• [Task prompt]: Restate verbatim the span of lines below between the line with "0.189 | 0.210 |" and the line with "0.108 | 0.111 |", including those two lines, and only that span.

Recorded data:
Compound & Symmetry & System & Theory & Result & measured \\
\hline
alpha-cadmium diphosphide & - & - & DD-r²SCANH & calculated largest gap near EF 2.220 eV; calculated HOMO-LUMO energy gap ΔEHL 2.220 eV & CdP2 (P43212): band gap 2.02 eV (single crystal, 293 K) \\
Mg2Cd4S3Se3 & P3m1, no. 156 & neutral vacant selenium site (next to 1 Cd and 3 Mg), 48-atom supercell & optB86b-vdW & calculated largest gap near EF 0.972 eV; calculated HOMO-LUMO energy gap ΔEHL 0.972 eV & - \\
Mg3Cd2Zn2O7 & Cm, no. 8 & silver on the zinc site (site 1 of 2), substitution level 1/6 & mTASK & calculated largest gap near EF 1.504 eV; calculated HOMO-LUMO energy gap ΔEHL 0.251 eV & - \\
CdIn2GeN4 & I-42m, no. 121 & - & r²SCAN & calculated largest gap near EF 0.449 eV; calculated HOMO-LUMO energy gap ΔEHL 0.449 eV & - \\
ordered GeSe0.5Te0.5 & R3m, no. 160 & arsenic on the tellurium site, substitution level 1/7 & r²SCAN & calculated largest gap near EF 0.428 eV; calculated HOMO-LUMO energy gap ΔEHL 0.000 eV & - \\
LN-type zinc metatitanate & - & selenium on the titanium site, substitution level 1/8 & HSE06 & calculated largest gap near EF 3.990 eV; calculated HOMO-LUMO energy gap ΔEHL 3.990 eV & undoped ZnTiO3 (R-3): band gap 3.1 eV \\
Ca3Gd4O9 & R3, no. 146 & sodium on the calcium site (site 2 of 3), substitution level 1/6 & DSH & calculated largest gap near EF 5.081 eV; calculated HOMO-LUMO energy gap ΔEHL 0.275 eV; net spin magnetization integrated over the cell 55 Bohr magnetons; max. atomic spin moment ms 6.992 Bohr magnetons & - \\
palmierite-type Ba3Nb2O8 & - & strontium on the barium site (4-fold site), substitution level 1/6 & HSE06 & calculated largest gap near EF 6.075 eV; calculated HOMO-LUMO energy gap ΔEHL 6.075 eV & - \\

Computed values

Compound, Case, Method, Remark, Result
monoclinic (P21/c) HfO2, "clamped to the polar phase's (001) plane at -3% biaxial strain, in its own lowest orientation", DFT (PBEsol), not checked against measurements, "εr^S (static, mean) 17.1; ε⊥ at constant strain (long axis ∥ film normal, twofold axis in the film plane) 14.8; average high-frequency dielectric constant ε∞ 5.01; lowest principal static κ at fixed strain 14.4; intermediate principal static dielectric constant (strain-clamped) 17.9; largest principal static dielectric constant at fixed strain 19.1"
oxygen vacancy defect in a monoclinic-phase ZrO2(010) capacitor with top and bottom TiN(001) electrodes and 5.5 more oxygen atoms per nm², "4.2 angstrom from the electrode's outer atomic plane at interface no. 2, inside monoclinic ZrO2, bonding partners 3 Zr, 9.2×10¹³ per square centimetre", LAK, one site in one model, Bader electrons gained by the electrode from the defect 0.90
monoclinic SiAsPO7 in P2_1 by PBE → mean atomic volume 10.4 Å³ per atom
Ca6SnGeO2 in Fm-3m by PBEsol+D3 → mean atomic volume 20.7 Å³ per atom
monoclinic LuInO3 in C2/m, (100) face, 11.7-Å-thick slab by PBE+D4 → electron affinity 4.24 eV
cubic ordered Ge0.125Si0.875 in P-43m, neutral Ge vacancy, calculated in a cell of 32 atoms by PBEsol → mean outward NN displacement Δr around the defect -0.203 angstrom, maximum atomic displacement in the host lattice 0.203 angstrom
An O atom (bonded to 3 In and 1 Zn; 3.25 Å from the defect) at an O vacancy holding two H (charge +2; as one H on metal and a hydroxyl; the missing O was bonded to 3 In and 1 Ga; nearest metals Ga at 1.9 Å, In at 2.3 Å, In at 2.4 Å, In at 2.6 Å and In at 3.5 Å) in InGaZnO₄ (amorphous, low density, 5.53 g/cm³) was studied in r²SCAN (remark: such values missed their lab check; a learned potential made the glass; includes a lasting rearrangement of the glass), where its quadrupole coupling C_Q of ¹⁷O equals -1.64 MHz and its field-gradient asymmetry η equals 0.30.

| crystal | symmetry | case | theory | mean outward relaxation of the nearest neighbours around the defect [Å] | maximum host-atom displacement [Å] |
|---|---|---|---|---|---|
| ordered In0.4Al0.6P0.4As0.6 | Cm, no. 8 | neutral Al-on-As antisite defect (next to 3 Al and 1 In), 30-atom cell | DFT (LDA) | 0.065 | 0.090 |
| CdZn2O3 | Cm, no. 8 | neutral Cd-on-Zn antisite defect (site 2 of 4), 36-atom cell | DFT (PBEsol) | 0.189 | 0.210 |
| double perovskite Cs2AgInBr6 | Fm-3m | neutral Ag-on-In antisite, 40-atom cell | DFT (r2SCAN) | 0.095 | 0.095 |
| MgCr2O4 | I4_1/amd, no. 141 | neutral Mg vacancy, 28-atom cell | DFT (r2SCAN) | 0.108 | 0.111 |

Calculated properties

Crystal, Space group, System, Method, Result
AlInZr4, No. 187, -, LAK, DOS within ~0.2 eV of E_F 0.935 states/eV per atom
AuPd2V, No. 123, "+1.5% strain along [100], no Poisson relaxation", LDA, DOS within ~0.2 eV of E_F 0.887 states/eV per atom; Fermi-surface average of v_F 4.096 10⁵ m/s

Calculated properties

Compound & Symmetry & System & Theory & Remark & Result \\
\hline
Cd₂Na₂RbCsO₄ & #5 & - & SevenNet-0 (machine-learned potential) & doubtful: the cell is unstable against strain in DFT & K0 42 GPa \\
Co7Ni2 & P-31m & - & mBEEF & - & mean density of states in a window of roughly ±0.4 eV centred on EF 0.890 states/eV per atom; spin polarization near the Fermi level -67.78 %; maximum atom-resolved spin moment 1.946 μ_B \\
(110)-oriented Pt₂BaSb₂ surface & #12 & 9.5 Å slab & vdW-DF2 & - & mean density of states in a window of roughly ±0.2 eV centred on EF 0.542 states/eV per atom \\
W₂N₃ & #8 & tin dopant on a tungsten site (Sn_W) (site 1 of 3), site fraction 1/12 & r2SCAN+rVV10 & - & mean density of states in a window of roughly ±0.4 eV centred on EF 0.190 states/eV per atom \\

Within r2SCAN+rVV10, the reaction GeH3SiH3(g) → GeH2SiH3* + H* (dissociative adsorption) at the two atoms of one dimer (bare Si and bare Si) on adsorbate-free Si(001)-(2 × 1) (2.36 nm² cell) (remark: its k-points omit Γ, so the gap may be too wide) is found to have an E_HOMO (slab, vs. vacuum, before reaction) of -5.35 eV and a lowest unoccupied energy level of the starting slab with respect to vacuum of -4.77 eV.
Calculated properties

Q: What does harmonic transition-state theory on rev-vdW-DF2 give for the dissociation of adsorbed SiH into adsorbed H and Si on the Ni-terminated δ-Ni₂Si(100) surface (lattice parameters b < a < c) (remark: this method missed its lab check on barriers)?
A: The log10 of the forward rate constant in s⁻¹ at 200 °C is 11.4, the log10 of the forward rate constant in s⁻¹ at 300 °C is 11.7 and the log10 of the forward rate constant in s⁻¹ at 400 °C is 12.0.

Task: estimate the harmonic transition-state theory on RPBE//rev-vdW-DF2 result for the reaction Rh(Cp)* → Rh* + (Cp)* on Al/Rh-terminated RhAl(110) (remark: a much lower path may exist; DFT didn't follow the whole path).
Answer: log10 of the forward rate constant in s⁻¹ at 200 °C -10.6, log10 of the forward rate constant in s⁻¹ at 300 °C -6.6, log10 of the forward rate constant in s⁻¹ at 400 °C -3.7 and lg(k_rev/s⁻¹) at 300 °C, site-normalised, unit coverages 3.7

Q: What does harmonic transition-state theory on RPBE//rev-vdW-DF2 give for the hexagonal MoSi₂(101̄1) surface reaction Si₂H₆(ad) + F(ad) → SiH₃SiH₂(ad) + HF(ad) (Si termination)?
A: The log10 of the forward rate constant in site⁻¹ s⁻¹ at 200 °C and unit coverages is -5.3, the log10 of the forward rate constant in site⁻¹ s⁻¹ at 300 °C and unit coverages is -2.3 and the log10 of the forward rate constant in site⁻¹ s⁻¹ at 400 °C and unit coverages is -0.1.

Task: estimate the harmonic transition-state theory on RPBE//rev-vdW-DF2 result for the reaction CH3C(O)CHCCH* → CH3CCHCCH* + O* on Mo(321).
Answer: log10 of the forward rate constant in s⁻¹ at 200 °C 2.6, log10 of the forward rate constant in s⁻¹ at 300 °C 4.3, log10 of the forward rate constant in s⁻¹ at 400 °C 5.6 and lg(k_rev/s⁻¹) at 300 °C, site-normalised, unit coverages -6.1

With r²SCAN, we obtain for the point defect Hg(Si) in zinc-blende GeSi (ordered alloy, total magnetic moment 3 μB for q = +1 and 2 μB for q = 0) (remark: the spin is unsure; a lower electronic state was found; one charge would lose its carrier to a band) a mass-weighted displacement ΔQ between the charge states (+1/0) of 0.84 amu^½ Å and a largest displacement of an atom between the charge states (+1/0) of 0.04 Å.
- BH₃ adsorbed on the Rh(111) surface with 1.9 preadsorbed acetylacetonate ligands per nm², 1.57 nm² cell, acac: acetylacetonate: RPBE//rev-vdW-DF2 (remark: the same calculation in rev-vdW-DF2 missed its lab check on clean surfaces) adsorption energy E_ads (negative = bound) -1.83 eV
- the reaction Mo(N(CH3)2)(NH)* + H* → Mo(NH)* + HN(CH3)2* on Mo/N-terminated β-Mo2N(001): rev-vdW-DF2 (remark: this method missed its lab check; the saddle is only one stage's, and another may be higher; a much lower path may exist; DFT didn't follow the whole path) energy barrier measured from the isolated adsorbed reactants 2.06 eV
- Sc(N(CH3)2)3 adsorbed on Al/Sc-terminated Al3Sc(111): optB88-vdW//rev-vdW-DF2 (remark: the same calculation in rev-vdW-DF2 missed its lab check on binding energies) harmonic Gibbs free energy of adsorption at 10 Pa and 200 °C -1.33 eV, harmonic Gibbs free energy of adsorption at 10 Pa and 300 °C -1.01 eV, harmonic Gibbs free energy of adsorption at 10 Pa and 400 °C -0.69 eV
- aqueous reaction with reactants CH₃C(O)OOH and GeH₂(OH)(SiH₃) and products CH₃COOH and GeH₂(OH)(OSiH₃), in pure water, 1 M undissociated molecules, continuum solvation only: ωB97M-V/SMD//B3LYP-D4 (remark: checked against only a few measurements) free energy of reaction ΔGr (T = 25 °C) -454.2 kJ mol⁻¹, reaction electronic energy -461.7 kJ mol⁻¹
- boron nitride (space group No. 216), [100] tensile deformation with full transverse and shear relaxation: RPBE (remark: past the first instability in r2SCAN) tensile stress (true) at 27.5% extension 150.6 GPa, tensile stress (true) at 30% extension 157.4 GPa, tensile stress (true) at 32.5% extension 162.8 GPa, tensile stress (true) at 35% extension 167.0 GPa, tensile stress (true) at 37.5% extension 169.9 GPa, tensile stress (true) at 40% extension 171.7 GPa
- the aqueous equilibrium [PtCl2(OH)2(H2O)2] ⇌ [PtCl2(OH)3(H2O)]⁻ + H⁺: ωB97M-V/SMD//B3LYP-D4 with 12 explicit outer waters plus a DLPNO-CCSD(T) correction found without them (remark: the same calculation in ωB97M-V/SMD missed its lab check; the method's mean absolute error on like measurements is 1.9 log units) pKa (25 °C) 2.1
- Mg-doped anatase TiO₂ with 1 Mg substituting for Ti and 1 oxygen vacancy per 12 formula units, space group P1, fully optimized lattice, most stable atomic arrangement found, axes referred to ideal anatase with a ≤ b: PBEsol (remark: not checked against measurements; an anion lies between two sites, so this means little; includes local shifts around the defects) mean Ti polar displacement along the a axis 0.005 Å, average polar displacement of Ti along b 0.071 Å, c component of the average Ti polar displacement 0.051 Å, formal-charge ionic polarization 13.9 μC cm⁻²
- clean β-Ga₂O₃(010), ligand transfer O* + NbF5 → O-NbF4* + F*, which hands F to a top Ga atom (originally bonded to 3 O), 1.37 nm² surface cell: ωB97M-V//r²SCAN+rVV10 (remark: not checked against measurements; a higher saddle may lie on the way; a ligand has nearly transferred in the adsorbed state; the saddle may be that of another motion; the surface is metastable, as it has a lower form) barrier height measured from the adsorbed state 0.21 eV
==
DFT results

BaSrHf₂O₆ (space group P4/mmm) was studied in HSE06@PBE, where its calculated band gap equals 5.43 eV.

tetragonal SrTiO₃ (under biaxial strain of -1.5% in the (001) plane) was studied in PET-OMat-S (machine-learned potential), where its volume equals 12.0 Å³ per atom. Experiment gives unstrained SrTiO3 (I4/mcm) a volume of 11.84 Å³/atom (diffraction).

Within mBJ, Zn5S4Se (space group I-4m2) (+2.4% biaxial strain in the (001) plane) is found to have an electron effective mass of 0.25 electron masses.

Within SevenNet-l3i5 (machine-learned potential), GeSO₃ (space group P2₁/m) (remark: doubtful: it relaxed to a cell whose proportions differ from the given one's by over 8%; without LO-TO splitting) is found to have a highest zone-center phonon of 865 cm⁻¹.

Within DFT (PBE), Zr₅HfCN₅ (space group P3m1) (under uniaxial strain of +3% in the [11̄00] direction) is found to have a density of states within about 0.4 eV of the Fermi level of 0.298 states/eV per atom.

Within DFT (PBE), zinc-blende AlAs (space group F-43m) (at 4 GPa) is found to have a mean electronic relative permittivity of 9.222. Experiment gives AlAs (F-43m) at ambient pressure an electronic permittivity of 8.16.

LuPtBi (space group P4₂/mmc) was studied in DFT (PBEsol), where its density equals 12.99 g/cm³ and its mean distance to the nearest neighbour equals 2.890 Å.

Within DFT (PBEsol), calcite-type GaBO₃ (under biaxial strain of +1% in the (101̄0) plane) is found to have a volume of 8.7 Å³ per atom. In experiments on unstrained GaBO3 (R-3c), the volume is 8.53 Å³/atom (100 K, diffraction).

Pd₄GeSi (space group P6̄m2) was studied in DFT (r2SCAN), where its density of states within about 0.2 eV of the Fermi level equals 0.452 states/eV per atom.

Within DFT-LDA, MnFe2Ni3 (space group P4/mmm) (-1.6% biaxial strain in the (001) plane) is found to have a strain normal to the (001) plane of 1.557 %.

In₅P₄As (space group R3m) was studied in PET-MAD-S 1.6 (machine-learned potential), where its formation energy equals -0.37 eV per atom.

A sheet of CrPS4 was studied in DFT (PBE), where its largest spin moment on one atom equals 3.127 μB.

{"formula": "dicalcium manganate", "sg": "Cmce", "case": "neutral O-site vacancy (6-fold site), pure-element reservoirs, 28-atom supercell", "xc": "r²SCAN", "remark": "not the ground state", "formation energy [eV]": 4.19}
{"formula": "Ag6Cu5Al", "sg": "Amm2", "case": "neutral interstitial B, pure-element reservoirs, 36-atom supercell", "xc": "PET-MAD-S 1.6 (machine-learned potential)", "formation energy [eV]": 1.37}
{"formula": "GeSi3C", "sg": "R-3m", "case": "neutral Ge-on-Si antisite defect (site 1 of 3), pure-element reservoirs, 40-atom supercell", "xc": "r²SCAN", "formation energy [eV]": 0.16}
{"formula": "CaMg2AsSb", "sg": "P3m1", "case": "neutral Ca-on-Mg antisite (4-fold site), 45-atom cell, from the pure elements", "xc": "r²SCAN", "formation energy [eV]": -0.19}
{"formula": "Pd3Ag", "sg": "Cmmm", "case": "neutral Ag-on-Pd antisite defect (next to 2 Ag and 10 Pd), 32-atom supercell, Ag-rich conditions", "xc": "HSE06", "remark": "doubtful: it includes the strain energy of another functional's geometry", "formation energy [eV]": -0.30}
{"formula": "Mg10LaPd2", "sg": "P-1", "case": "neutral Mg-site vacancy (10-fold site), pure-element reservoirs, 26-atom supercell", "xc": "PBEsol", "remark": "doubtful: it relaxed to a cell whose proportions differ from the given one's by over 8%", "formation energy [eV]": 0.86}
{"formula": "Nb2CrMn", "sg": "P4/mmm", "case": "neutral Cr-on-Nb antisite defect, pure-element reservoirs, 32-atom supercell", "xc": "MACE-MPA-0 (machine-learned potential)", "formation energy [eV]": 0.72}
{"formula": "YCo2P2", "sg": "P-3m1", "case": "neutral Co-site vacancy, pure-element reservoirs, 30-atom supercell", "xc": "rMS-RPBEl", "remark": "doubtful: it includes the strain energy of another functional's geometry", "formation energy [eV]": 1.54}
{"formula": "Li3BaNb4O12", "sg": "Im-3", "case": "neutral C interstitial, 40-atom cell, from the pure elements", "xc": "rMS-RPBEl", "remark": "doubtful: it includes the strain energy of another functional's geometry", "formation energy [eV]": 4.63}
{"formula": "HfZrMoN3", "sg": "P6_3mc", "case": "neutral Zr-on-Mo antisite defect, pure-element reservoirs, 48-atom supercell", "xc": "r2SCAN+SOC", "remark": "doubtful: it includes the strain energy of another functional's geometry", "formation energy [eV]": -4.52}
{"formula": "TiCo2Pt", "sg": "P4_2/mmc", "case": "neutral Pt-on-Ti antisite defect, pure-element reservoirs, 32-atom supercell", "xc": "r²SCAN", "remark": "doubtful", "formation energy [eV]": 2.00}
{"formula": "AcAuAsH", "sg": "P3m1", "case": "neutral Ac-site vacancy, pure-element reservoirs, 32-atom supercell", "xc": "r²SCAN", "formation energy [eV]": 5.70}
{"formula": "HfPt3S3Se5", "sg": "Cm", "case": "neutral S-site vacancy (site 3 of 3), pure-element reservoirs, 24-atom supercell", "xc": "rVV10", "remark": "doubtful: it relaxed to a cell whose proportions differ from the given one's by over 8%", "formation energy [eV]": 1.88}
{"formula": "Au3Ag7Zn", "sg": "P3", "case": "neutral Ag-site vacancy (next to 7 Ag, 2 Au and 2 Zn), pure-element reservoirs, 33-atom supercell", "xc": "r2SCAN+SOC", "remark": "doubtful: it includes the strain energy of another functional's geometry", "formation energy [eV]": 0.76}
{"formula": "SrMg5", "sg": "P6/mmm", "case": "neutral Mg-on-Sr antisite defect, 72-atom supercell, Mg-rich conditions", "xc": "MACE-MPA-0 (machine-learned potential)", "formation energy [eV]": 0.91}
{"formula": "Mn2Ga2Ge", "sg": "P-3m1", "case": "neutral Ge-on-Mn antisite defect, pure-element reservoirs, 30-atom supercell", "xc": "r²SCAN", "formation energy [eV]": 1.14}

• [Answer to this task]:
| CdZn2O3 | Cm, no. 8 | neutral Cd-on-Zn antisite defect (site 2 of 4), 36-atom cell | DFT (PBEsol) | 0.189 | 0.210 |
| double perovskite Cs2AgInBr6 | Fm-3m | neutral Ag-on-In antisite, 40-atom cell | DFT (r2SCAN) | 0.095 | 0.095 |
| MgCr2O4 | I4_1/amd, no. 141 | neutral Mg vacancy, 28-atom cell | DFT (r2SCAN) | 0.108 | 0.111 |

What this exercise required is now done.